Seeing our obedience, the seniors asked us to go. When we were about to move, someone from the group asked us politely whether we could buy a thing for him from the store.
“What do you want sir?” Kuttachan asked
“Buy one lathe for me”. My mouth felt dry as the senior told this. How much will this instrument cost?
A drafter cost approx 200 Rs. Will this instrument cost more than that..? I looked at kuttachen. He too seemed perplexed. We have not heard about this instrument yet. We were asked to bring scales, drafter, pencils of various grades (H, 2H, HB and B) big set of compass and A3 size papers for the drawing classes. Now comes lathe. We thought that this lathe is a big brother of the drafter and should be used in our higher semesters.
“Take this and don’t forget to give the balance 5 Rs when you bring the lathe.” Saying this, the senior took a 20 Rs note from his pocket and handed over to us. Thank god.. we sighed a relief. “What a good senior..!! He is ready to pay for the instrument. Thank god, the Mech salute really worked”. We thought ourselves.
Store was crowded that day. I asked in my loud voice “Chetta, oru lathe tha”. Everybody in the store gave us a perplexed look. Some started laughing.
“Ividilla, mech workshopil poye chodikku...” answered the store keeper.
“Stock theernu poyathano chetta..?” Kuttachan was eager to know. Everybody in the store laughed. We didnt understand anything. We decided to reach the mech workshop asap. The seniors were not seen when we came out of the store. We marched straight to the mech workshop.
“Eda avide vere store undo..? avide stock undakumo..?” Kuttachan was full of doubts.
We reached Mech workshop. Seeing a senior I asked him “Sir, ividuthe store evideya?”
“Enthina” his reply was fast
“Oru lathe venam”
“Aarka”
“Oru senior ina” Saying this I took the 20 Rs note from my pocket.
“Ethu type lathe venam?” such a question was not expected from him.
“4 jaw veno atho 3 jaw ullathu mathiyo?” he asked. We stood puzzled. Finally we decided to go back to the senior and ask him which type he wanted. We bunked the next hour and after roaming around the campus for 30 minutes we found him and asked which one he need.
“3 jaw is enough. Get me the lathe in another 10 min. If you are late, bring the lathe to my hostel, Mathathil buildings in 8th mile after 8 pm.” This time his sound was rude. Going to his room at 8 pm was beyond imagination.
“It’s dreadful to go to a senior’s room at 8 pm.” Kuttachen said. I too thought the same. We ran towards the workshop and saw the senior there.
“Sir, please show us to the store. He want 3 jaw type lathe”. Kuttachen requested. I stood beside with the 20 Rs in my hand.

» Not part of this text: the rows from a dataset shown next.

Computed values

crystal & case & functional & remark & result \\
\hline
methylated amorphous SiO$_2$ as a model for SiOCH, with 2.8 Si–CH$_3$ nm⁻² and 1.4 OH nm⁻² & reaction C3H9Si* + H2 → C3H10Si + H* at a full inhibitor layer of hexamethyldisilazane (bound by SiMe3(NHSiMe3) + H* → SiC3H9* + SiC3H11N; 0.7 per nm²), 1.45 nm² cell & r²SCAN+rVV10 & this method missed its lab check on layers' densities and losses; one patch of a glass that a learned potential made; the slab may have a lower form & activation barrier relative to the adsorbed state 2.62 eV; E$_{TS}$ relative to the separated reactants 2.55 eV; ΔE$_r$ for forming the adsorbed products from the non-interacting reactants 0.91 eV; reaction energy from the separated reactants to the separated products 1.37 eV; ΔE$_{des}$ (gaseous product) 0.45 eV \\
(111) surface of silicon with every outermost atom terminated by a single hydrogen atom & etch step (*Si)GeH(OH)2 + HCl(g) → *SiH + GeHCl(OH)2(g) (HCl breaking the last Ge-Si back bond), 1.15 nm² cell & HSE06-D3(BJ)//r²SCAN+rVV10 with a ωB97M-V cluster correction & r2SCAN+rVV10 missed its lab check on barriers & E$_a$ (from the adsorbed state) 1.79 eV; TS energy relative to isolated reactants 1.47 eV; ΔE‡_rev (adsorbed products → TS) 2.00 eV \\
H-covered Si(001)-2×1 & reaction SiH4(g) + H* → SiH3* + H2(g) (exchange with a surface group; the two bonds swap partners) at a surface Ge atom next to Ge, 2.36 nm² cell & RPBE//r²SCAN+rVV10 & not checked against measurements & E$_a$ from the adsorbed state 2.44 eV; E$_{TS}$ relative to separated reactants 2.62 eV; ΔE‡_rev (adsorbed products) 2.73 eV; overall activation energy, largest rise from any state to a later one, with desorption included 2.62 eV \\
beta-Si$_3$N$_4$ (0001) with 6.0 OH and 6.0 NH groups per nm² & reaction O-H* + HfCp2Cl2 → O-Hf(C5H5)2Cl* + HCl (HfCp2Cl2 = dichlorobis(cyclopentadienyl)hafnium), 1.50 nm² cell & r²SCAN+rVV10 & this method missed its lab check on barriers; the saddle may be that of another motion; the slab has a lower form & activation barrier relative to the adsorbed state 0.84 eV; E$_{TS}$ relative to the separated reactants 0.06 eV \\
amorphous MoO$_3$ slab with a surface OH density of 4.1 per nm², modeling the native oxide on molybdenum & reaction MoOF4 → MoOF3* + F*, 1.46 nm² cell & optB88-vdW//r²SCAN+rVV10 & r2SCAN+rVV10 missed its lab check on barriers; from a constrained structure, not a true saddle; one patch of a glass that a learned potential made & activation barrier relative to the adsorbed state 1.13 eV; E$_{TS}$ relative to the separated reactants 0.12 eV \\
hydroxylated monoclinic HfO$_2$(001) with 7.6 bridging OH/nm² & reaction O-H* + ZrCp(NMe2)3 → O-Zr(C5H5)(NMe2)2* + HNMe2 (first ligand exchange), 1.06 nm² cell & rev-vdW-DF2//r²SCAN+rVV10 & r2SCAN+rVV10 missed its lab check on barriers; a lower path may exist; crowded by its periodic images & E$_a$ from the adsorbed state 0.11 eV; E$_{TS}$ relative to separated reactants -0.79 eV; ΔE‡_rev (adsorbed products) 0.59 eV \\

“Self centered or independent?”. he asked.
I felt my head spinning. Going back to the senior without the lathe will be fatal.

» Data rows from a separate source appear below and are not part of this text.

Simulation summary

| formula | space group | system | method | result |
|---|---|---|---|---|
| RhSnF<sub>6</sub> | R-3 | - | SevenNet-l3i5 (machine-learned potential) | G<sub>H</sub> 22.57 GPa; Young's modulus E in the Hill approximation 56.67 GPa; elastic stiffness constant C<sub>11</sub> 62.00 GPa; elastic stiffness constant C<sub>12</sub> 11.28 GPa; elastic stiffness constant C<sub>13</sub> 36.19 GPa; elastic stiffness constant C<sub>33</sub> 73.93 GPa |
| YNa<sub>3</sub>Cl<sub>6</sub> | R-3 | - | PET-OMAD-S+D3(BJ) (machine-learned potential) | G<sub>H</sub> 9.26 GPa; Young's modulus E in the Hill approximation 24.64 GPa; elastic stiffness constant C<sub>11</sub> 31.76 GPa; elastic stiffness constant C<sub>12</sub> 16.34 GPa; elastic stiffness constant C<sub>13</sub> 21.68 GPa; elastic stiffness constant C<sub>33</sub> 40.38 GPa |
| Ag<sub>3</sub>Ti<sub>2</sub> | Cmcm | - | PET-OMat-S (machine-learned potential) | G<sub>H</sub> 35.77 GPa; Young's modulus E in the Hill approximation 96.45 GPa; Poisson's ratio (Hill) 0.348; aggregate compressional wave velocity V<sub>P</sub> 4.362 km s⁻¹; transverse sound velocity v<sub>t</sub> of the polycrystalline aggregate 2.106 km s⁻¹; Θ<sub>D</sub> (elastic) 272.6 K |
| CdSc2O4 | Fd-3m | at 4 GPa | CHGNet 0.3.0 (machine-learned potential) | G<sub>H</sub> 36.15 GPa; Young's modulus E in the Hill approximation 100.4 GPa; elastic stiffness constant C<sub>11</sub> 180.4 GPa; elastic stiffness constant C<sub>12</sub> 135.1 GPa; elastic stiffness constant C<sub>44</sub> 49.44 GPa; Poisson's ratio (Hill) 0.389 |
| Al<sub>7</sub>Co<sub>2</sub>Fe<sub>2</sub> | C2/m | - | EAM (force field) | G<sub>H</sub> 22.95 GPa; Young's modulus E in the Hill approximation 63.28 GPa; Poisson's ratio (Hill) 0.379; aggregate compressional wave velocity V<sub>P</sub> 5.304 km s⁻¹; transverse sound velocity v<sub>t</sub> of the polycrystalline aggregate 2.345 km s⁻¹; Θ<sub>D</sub> (elastic) 318.6 K |
| InHF<sub>2</sub> | P6<sub>3</sub>/mmc | - | Hartree-Fock | G<sub>H</sub> 3.12 GPa; Young's modulus E in the Hill approximation 8.71 GPa; elastic stiffness constant C<sub>11</sub> 19.69 GPa; elastic stiffness constant C<sub>12</sub> 11.77 GPa; elastic stiffness constant C<sub>13</sub> 10.41 GPa |
| WV<sub>6</sub> | R-3 | - | PET-OMAD-S (machine-learned potential) | G<sub>H</sub> 26.83 GPa; Young's modulus E in the Hill approximation 76.69 GPa; elastic stiffness constant C<sub>11</sub> 207.1 GPa; elastic stiffness constant C<sub>12</sub> 162.0 GPa; elastic stiffness constant C<sub>13</sub> 167.8 GPa; elastic stiffness constant C<sub>33</sub> 218.8 GPa |
| Hf<sub>5</sub>InN<sub>4</sub> | C2/m | - | PET-OMat-S (machine-learned potential) | G<sub>H</sub> 66.14 GPa; Young's modulus E in the Hill approximation 176.2 GPa; Poisson's ratio (Hill) 0.332; aggregate compressional wave velocity V<sub>P</sub> 4.624 km s⁻¹; transverse sound velocity v<sub>t</sub> of the polycrystalline aggregate 2.318 km s⁻¹; Θ<sub>D</sub> (elastic) 318.6 K |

Seeing our desperate looks the senior said. “Self centered will be enough for him”. We felt relaxed. We felt a deep sense of gratitude for this senior.
“Thankyou Sir” Kuttachen expressed his gratitude.

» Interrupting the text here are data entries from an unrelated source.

Calculated properties

Crystal  Symmetry  Case  Theory  Remark  Result
the gas-phase dissociative ionization e⁻ + SnHI2 → SnHI⁺ + I + 2 e⁻  -  -  ωB97M-V//ωB97X-D3(BJ)  not checked against measurements  minimum energy thermochemically required for the reaction at 0 K 9.99 eV
OH⁻ formation via the gas-phase ion-pair process Ge(OH) + e → OH⁻ + Ge⁺ + e  -  -  r2SCAN-D4//ωB97X-D3(BJ)  not checked against measurements  minimum energy thermochemically required for the reaction at 0 K 10.57 eV
low-density amorphous InGaZnO4 (4.75 g/cm³)  -  Ga atom (bonded to 4 O; 3.72 Å from the defect) at interstitial H (charge +1; as a hydroxyl; nearest metals Ga at 2.4 Å, In at 2.7 Å, Ga at 3.3 Å, Zn at 3.5 Å and Ga at 3.7 Å)  HSE06 on r2SCAN geometries  such values missed their lab check; a learned potential made the glass  ⁷¹Ga quadrupole coupling C_Q (eQV_zz/h) -23.5 MHz
reactant complex of the gas-phase addition MoO2(acac)2 + HCl → MoO(acac)2(OH)Cl  -  singlet; acac: acetylacetonate  ωB97X-D3(BJ)  -  H–Cl distance (bond broken in the reaction) 1.30 Å; Mayer bond index of the H-Cl bond that the reaction cleaves 0.92; Mo–Cl separation for the bond created by the reaction 4.19 Å; MBO(Mo–Cl) for the bond formed during the reaction 0.03; H–O separation for the bond created by the reaction 1.85 Å; MBO(H–O) for the bond formed during the reaction 0.04
Bi2CoHf6  P-62m, #189  cell and coordinates from the r²SCAN meta-GGA  r2SCAN meta-GGA  -  specific Sharvin conductance, (0001) plane 0.722 ×10¹⁵ S/m²; specific Sharvin conductance, (10-10) plane 0.183 ×10¹⁵ S/m²; specific Sharvin conductance, (11-20) plane 0.183 ×10¹⁵ S/m²; specific Sharvin conductance, (10-11) plane 0.642 ×10¹⁵ S/m²
wurtzite-type AlN with zinc substituted on 8.33% and silicon on 8.33% of the cation sites  -  (0001) film, 0% epitaxial strain, one Al40Zn4Si4N48 SQS supercell  GGA-PBEsol  not checked against measurements  cell parameter a 3.109 Å; lattice constant c 4.997 Å
Sc-doped layered hexagonal AlN (16.7% of cation sites, layers held flat)  -  in-plane lattice fixed to that of wurtzite (0001) at -1% biaxial strain, one Al40Sc8N48 special quasirandom structure  r2SCAN+rVV10  not checked against measurements  ΔE relative to the wurtzite film 408.0 meV per formula unit
hydroxylated m-ZrO2(-111) surface (4.5 bridging OH/nm²)  -  reaction C4H9S* + H2 → BuSH + H* at a full inhibitor layer of butanethiol (bound by BuSH + OH* → C4H9S* + H2O; 3.0 per nm²), surface cell area 1.33 nm²  r2SCAN+rVV10  the reference surface relaxed to a lower form; the surface rearranged as it relaxed  zero-point correction to the activation energy measured from the separated reactants 0.10 eV
amorphous phase of Mo3Si  -  melt-and-quench method  GGA-PBEsol  not fully relaxed; a learned potential made the glass  typical Si–Si NN distance 2.71 Å; representative nearest-Mo distance for Si atoms 2.46 Å; typical Mo–Mo NN distance 2.59 Å
As2Se3 glass  -  reaction As-Se + H2O → As-OH + H-Se of one molecule with one As-Se bond, at one 2.4 Å bond picked for a low transition state and for a low product, with the attacked As bonded to 3 Se, and the leaving Se to 2 As at an angle of 86° to the bond, with the molecule beside it, before it reacts  r2SCAN+rVV10  a learned potential made the glass  distance between the attacked As and the leaving Se 2.57 Å; r(As_attacked–O_molecule) 2.02 Å; O–H distance (O from the molecule, H the transferred atom) 1.00 Å; distance between the leaving Se and the transferred H 2.66 Å
unsupported MgO(110) film (NaCl structure, Fm-3m, 9 cation layers)  -  clean slab  r2SCAN+rVV10  not checked against measurements; the k-mesh can miss a band edge  average bulk-based EA of the two surfaces 0.05 eV
amorphous oxide with a metal composition of In:Ga:Zn = 1:1:4  -  O atom (bonded to 1 Ga and 3 Zn; 3.78 Å from the defect) at interstitial H (charge -1; as a hydroxyl; nearest metals Zn at 2.5 Å, Zn at 2.5 Å, Zn at 2.5 Å, Zn at 2.6 Å and Zn at 3.1 Å)  HSE06 on r2SCAN geometries  such values missed their lab check; a learned potential made the glass; metals trap two of the electrons, and in HSE06 such forms are almost never as stable as charge +1  ¹⁷O NMR quadrupolar coupling parameter C_Q 2.44 MHz
Ga2O3  C2/m, #12  isostructural with β-Ga2O3, a > c > b, 104° between a and c, [10-1] tensile strain under uniaxial stress conditions  r2SCAN meta-GGA  past the first instability in r2SCAN  stiffness of the softest long-wavelength acoustic mode at a tensile strain of 10% -2.5 GPa
single gas-phase pair of neutral Ne and Si atoms  -  lowest state identified, atoms colliding head-on, vs. initial relative kinetic energy  scalar-relativistic LDA  not checked against measurements  apsis of the collision at 1 eV 1.749 Å; apsis of the collision at 3 eV 1.495 Å; apsis of the collision at 10 eV 1.220 Å; apsis of the collision at 30 eV 0.995 Å; apsis of the collision at 100 eV 0.769 Å; apsis of the collision at 300 eV 0.554 Å
*CH2CHCHCH2O → *CH2CHCCH2O + *H over Ru(10-11)  -  -  rev-vdW-DF2  not checked against measurements  ΔE of reaction with adsorbates at infinite separation -0.47 eV
interstitial N2 in amorphous In-Zn-O (In:Zn = 1:3)  -  next to a void, where at charge 0 it settles as molecular N2, one N forming a 2.27 Å bond to Zn and the other lacking metal bonds, Fermi level at the bottom of the conduction band, N2 gas as the reference state  r2SCAN meta-GGA  a learned potential made the glass; not checked against measurements; without dispersion; one site in one model  formation energy in charge state 0 1.21 eV
amorphous HfO2 with 6.7 OH/nm²  -  reaction Ru(tmm)(CO)3 → Ru(tmm)(CO)2* + CO (Ru(tmm)(CO)3 = tricarbonyl(trimethylenemethane)ruthenium) at a full inhibitor layer of aniline (bound by aniline + OH* → C6H6N* + H2O; 4.2 per nm²), cell footprint 1.19 nm², gas pressure set to 10 Pa  transition-state theory on optB88-vdW//r2SCAN+rVV10  not checked against measurements; a surface atom is drawn up, over an unknown barrier; from a constrained structure, not a true saddle; one patch of a glass that a learned potential made; with estimated vibrations  Arrhenius activation energy of the surface reaction starting from the adsorbed state at 250 °C 3.31 eV; lg(k/s⁻¹) for the reaction starting from the adsorbed state, 250 °C -18.7; lg of the reactive collision probability at the surface at 250 °C -31.3
amorphous oxide with a metal composition of In:Ga:Zn = 2:2:1  -  Ga atom (bonded to 4 O; to 5 O without the defect; 3.79 Å from the defect) at interstitial H (charge -1; as H on metal; nearest metals Ga at 1.8 Å, In at 1.9 Å, Ga at 2.8 Å, In at 3.1 Å and In at 3.3 Å)  LAK on r2SCAN geometries  such values missed their lab check; a learned potential made the glass; usually not the lowest form at this charge  ⁷¹Ga quadrupole coupling C_Q (eQV_zz/h) 20.4 MHz
amorphous gallium zinc oxide with an atomic Ga:Zn ratio of 5:1  -  O atom (bonded to 3 Ga; 3.87 Å from the defect) (the lower in coupling of 2 such) at an O vacancy holding two H (charge +2; as one H on metal and a hydroxyl; the missing O was bonded to 3 Ga; nearest metals Ga at 1.8 Å, Ga at 1.9 Å, Ga at 2.2 Å, Ga at 3.4 Å and Ga at 3.7 Å)  LAK on r2SCAN geometries  such values missed their lab check; a learned potential made the glass  ¹⁷O NMR quadrupolar coupling parameter C_Q 4.97 MHz
the reaction Mo(CH2CHCHCH2)* + O* → Mo* + CH2CHCH(CH2)O* on Mo(110)  -  -  optB88-vdW//rev-vdW-DF2  this method puts whole depositions too far uphill  ΔE of reaction with adsorbates at infinite separation 1.91 eV
gaseous TiCpH2⁺  -  triplet, rearranged, cation of: (cyclopentadienyl)dihydridotitanium  ωB97X-D3(BJ)  -  Hirshfeld partial charge on titanium 0.65 e; unpaired spin population on titanium from Hirshfeld analysis 1.82
amorphous oxide with a metal composition of In:Ga:Zn = 4:2:3  -  In atom (with a share of the trapped electrons; neighbours O at 2.13, 2.13, 2.22 and 2.31 Å; nearest metal Ga at 2.57 Å; 3.84 Å from the defect) at interstitial H (charge -1; as a hydroxyl; nearest metals Zn at 2.4 Å, Zn at 2.6 Å, Ga at 2.7 Å, In at 2.8 Å and In at 2.8 Å)  r2SCAN ΔSCF  not checked against measurements; a learned potential made the glass; metals trap two of the electrons, and in HSE06 such forms are almost never as stable as charge +1; without the cell's charged background, about 0.2 eV higher per unit of positive charge  In 3d BE shift vs. mean In BE of the defect-free film -0.33 eV
SiHI2 adsorbed on Si-terminated ZrSi2(021) (axes c < a < b)  -  -  rev-vdW-DF2  -  shortest Si_ads–Si_surf distance 2.32 Å; nearest surface Zr distance from adsorbate Si 2.99 Å; nearest surface Zr distance from adsorbate H 2.16 Å; intramolecular I–Si bond length of the adsorbed species 2.47 Å; intramolecular Si–H bond length of the adsorbed species 1.56 Å
F⁻ formation from gaseous IrF3(NH2) by electron-induced ion-pair dissociation, leaving IrF2(NH2)⁺  -  -  PBE0-D3(BJ)//ωB97X-D3(BJ)  not checked against measurements  minimum energy thermochemically required for the reaction at 0 K 9.31 eV
wurtzite AlN  P63mc  Hf on Al's site next to O on N's site, in its lowest form at each charge  HSE06 hybrid DFT  not checked against measurements  V_rel (q = +1, E_F = VBM) 8.5 Å^3; trace of the relaxation volume tensor for q = +1, E_F at the CBM 15.5 Å^3; linear strain dependence of the formation energy under in-plane biaxial tension on (001), defect charge +1, Fermi level pinned at the valence band edge -101 meV/%; dE_f/dε for uniaxial stress ∥ [100] (ε > 0 in tension, q = +1, E_F = E_VBM, min. over orientations) -49 meV/%; formation energy change per unit tensile strain under [100] uniaxial stress, highest value over orientations, q = +1, E_F at the valence band maximum -20 meV/%
a-SiO2 in the dried state (surface concentration of free OH: 1.4/nm²) with Si sites that are strained and exposed  -  MoCl5 adsorbed on a full inhibitor layer of (dimethylamino)trimethylsilane (bound by SiMe3(NMe2) → SiC3H9* + C2H6N*; 0.7 per nm²), surface cell area 1.45 nm²  r2SCAN+rVV10  one patch of a glass that a learned potential made; the slab has a lower form  nearest-neighbour distance from the molecule's Cl to surface H 2.48 Å; vertical distance of the precursor's Mo above the undisturbed layer's highest heavy atom -0.7 Å; sum of the Bader net atomic charges over the adsorbed molecule -0.19 e
amorphous oxide with a metal composition of In:Ga:Zn = 2:1:3  -  Zn atom (bonded to 4 O; 3.96 Å from the defect) at interstitial H (charge +1; as a hydroxyl; nearest metals Zn at 2.3 Å, In at 2.3 Å, Zn at 2.4 Å, Ga at 2.7 Å and Zn at 3.0 Å)  HSE06 on r2SCAN geometries  such values missed their lab check; a learned potential made the glass  C_Q(⁶⁷Zn) 15.5 MHz
gas-phase dissociative ionization e⁻ + B(OMe)2 → B(OMe)⁺ + OCH3 + 2 e⁻  -  -  PBE0-D3(BJ)//ωB97X-D3(BJ)  not checked against measurements  minimum energy thermochemically required for the reaction at 0 K 12.54 eV
amorphous In-Ga oxide (In:Ga = 3:1)  -  O atom (bonded to 1 In and 2 Ga; 3.44 Å from the defect) at an O vacancy holding one H (charge -1; as H on metal; the missing O was bonded to 1 In and 2 Ga; nearest metals Ga at 1.7 Å, Ga at 1.9 Å, In at 2.0 Å, In at 3.2 Å and Ga at 3.2 Å)  r2SCAN meta-GGA  not checked against measurements; a learned potential made the glass; it may ionize in a larger cell; metals trap two of the electrons, and in HSE06 such forms are almost never as stable as charge +1; without the cell's charged background, about 0.2 eV higher per unit of positive charge; with the core hole its sign may differ  initial-state O 1s core-level shift (CLS) from the mean O binding energy in the defect-free film -0.38 eV; initial-state ΔBE(O 1s) vs. the same atom without the defect -0.08 eV
diamond-cubic Ge  Fd-3m  vacancy of Ge, net spin 0 μB at charge 0 and 1 μB at charge -1  DD-r2SCAN  the spin is unsure; depends on the cell's size; such values missed their lab check  E_em for electron capture at q = 0 (vertical, if radiative) 0.47 eV; E_opt (vertical), electron photoionization to the conduction band from charge -1 0.52 eV; classical (Franck-Condon) emission energy for radiative hole capture at charge -1 0.18 eV; optical ionization energy (vertical) for hole detrapping from charge 0 0.24 eV
Si0.5Ge0.5(100)-(2×1), with one H on each dimer atom  -  loss peak (mostly the Ge-H stretch of GeH bonded to Ge and two Si) in the infrared difference spectrum (after less before, reacting groups only, field normal to the surface, 20 cm-1 line width) of the step Si-H* + Hf(NMe2)4 → Si-Hf(NMe2)3* + HNMe2, 1.2 nm² cell  r2SCAN+rVV10  one random arrangement of the alloy; the product may have lower forms  harmonic normal-mode frequency 2066 cm⁻¹
interstitial F in amorphous Ga-Zn oxide (Ga:Zn = 1:5)  -  at a site where it rests at charge -1 as a fluoride ion, with F bonded to Zn at 2.00 Å, Zn at 2.14 Å, Zn at 2.37 Å, Fermi level at the conduction band minimum, against ½F2  DD-PBE0  a learned potential made the glass; not checked against measurements; one site in one model  formation energy in charge state -1 -3.69 eV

“Sir where is the store” I asked.
“Go inside and take it. These are the lathes”. Saying this he walked away.
We entered the workshop and looked in the direction he showed. Mighty machines were fixed on the floor.
Our first meeting with the mother of machines.

Alamuttiyal Cherayum Kadikkum


Oolan was a prankster who always made even the richest of the pranks appealing. Poocha was a romantic who approached every moment with wild exuberance and joy. Pothan was the self proclaimed leader who with his air of superiority and heavily built structure demanded it. They stayed together in hostel, sat together in class, dined together in canteen. They formed the deadly 'Gang of Three', with fearsome reputation in college.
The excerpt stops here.